At Richard R. Wright Elementary School in Strawberry Mansion, our program, in partnership with the school’s OST provider, Legacy Youth and Tennis, runs twice weekly, at an hour when kids are often exhausted after a long day of classes. If reading is going to be successfully nurtured here, it has to feel inviting, not like just more school.
As the PRC program aide at Wright, I’m always thinking about how to create an environment where reading feels like a reward, not a return to the classroom, while their peers are outside playing outside in the schoolyard and down in the gym.
The challenge: Transforming a cinderblock-walled, fluorescent-lit room with limited flexibility into a warm welcoming space. If it were up to me, we’d have soft lighting and oversized armchairs, but this is a public school space used for many purposes throughout the day. So we worked within reason, and budget.
The changes may be modest but meaningful.
Yes, there are still desks and stiff-backed chairs, but now there are bean bags for our more restless readers. One corner has become a “book nook” picture gallery of colorful images.
For children who struggle with reading, books can feel distant or intimidating. To help bridge that gap, the walls now feature framed book covers and photos of authors and illustrators, helping our reading buddies see the people behind the stories, and, just as importantly, see themselves reflected in them.
These displays often spark excited questions: Who is that? What did they write? Do we have that book
At times, soft instrumental jazz plays in the background, adding a calm, steady rhythm that helps counter the noise of a long school day.

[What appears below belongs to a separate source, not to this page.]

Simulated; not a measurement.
{"formula": "CoSb2F8", "space_group": "C2/m", "property": "lattice thermal conductivity", "of": {"temperature_K": 300}, "method": {"name": "harmonic phonons by finite displacements in r²SCAN+U+rVV10", "program": "Our DFT code for the forces and phonopy 4.13 for the interpolation, with our own scripts for the force constants and sums", "known_error": "In our tests of r²SCAN, 11 of 136 crystals with a measured structure had an imaginary mode, and in 7 crystals whose lowest mode was at 20i to 73i cm⁻¹, VASP's lay within 9 cm⁻¹ of it."}, "notes": ["Wavevectors q are in the reciprocal axes of the conventional cell.", "The values leave out spin–orbit coupling.", "The remaining notes are on the crystal's structure and ground state.", "In our tests on five chlorides and bromides, the gap in r²SCAN with a U was up to 1.5 eV too narrow. We have tested no fluoride, whose gap may be several eV too narrow.", "r²SCAN+U+rVV10 can choose the wrong magnetic order, or give one to a crystal that really has none."], "caution": "Some of these results are doubtful; see the notes after them.", "structure": {"cell": {"a": 14.966, "b": 5.107, "c": 4.907, "beta": 102.97}, "sites": [["Co", "2a", 0, 0, 0], ["Sb", "4i", 0.1806, 0, 0.7456], ["F", "4i", 0.0762, 0, 0.3829], ["F", "4i", 0.2449, 0, 0.169], ["F", "8j", 0.0957, 0.242, 0.8735]], "relaxed_in": "r²SCAN+U+rVV10 (U = 2.3 eV on Co)", "starting_structure": "a calculated one from the Alexandria database"}, "values": {"conductivity_W_per_m_K": null}, "ground_state": {"method": "r²SCAN+U+rVV10", "program": "our DFT code", "energy_above_hull_meV_per_atom": 108, "magnetic_order": "ferromagnetic", "kind_of_order_is_decided_in_this_method": false}, "notes_on_the_results": {"notes": ["No conductivity was calculated, since the Boltzmann equation needs every phonon to be real.", "There are imaginary modes at 5 of the 6 wavevectors that were calculated. The lowest calculated mode is 69i cm⁻¹ at q = (1, 0, 1/2). It has 100% of its kinetic energy on F. F moves furthest. So the crystal would distort at 0 K, unless zero-point motion prevents it. Heat can make such a structure stable, which harmonic phonons can't show.", "The remaining notes are on the crystal's structure and ground state.", "The magnetic order is undecided, since the lowest states are too close to rank with confidence.", "The gap depends on the order: in r²SCAN+U+rVV10 and on the same k-points, another state, with opposed spins and no net moment, has a gap that is 0.15 eV wider."]}, "run_times": {"this_property": ["Our DFT code, r²SCAN+U+rVV10 single point (11 atoms, 72 k-points, spin-polarised): 19 s on 4 vCPUs (AMD EPYC).", "Our DFT code, r²SCAN+U+rVV10 single point, 91 runs (spin-polarised): from 9 s (11 atoms, 72 k-points) to 73 s (22 atoms, 36 k-points) on 16 vCPUs, summing to 41 min.", "Our DFT code, PBEsol+U single point, 4 runs (11 atoms, spin-polarised): from 8 s (24 k-points, light settings) to 14 s (60 k-points) on 4 vCPUs (Intel Xeon), summing to 43 s.", "Our DFT code, PBEsol+U search for the lowest filling of the orbitals, 2 runs (11 atoms, 15 k-points, spin-polarised, light settings): 8 to 55 s each on 4 vCPUs (Intel Xeon).", "Our DFT code, PBEsol+U relaxation, 2 runs (11 atoms, spin-polarised): 12 s (192 k-points, 2 steps) and 13 s (60 k-points, 10 steps) on 16 vCPUs (AMD EPYC).", "Our DFT code, PBEsol+U single point with band energies, 3 runs (11 atoms, 192 k-points, spin-polarised): from 9 s (bands at 26 k-points) to 12 s (bands at 107 k-points) on 16 vCPUs (AMD EPYC), summing to 31 s.", "Our DFT code, PBEsol+U DFPT permittivity and Born charges with their ground state (11 atoms, 60 k-points, further k-points of its own for the field's response, spin-polarised): 50 s on 16 vCPUs (AMD EPYC).", "phonopy, phonon spectrum and thermal properties from given force constants (11 atoms): 5 s on 4 vCPUs (AMD EPYC).", "phonopy, phonon density of states from given force constants (11 atoms): 3 s on 4 vCPUs (AMD EPYC).", "Together these used 12 vCPU-hours."]}}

Word has gotten around. Students at Wright regularly stop by asking if they can join the “reading club,” As it is, there are way more kids eager to spend time with us than we have Reading Coaches to buddy with them. That alone feels like a win
To be clear, I am not a teacher, but I am a parent and I was a kid once. In my experience the best way to teach something is by making it a positive experience.
Humans are drawn to things they like. So we will continue to find ways, within our means, to make learning to read not only something our kids like, but love, to feel less like punishment and more like play.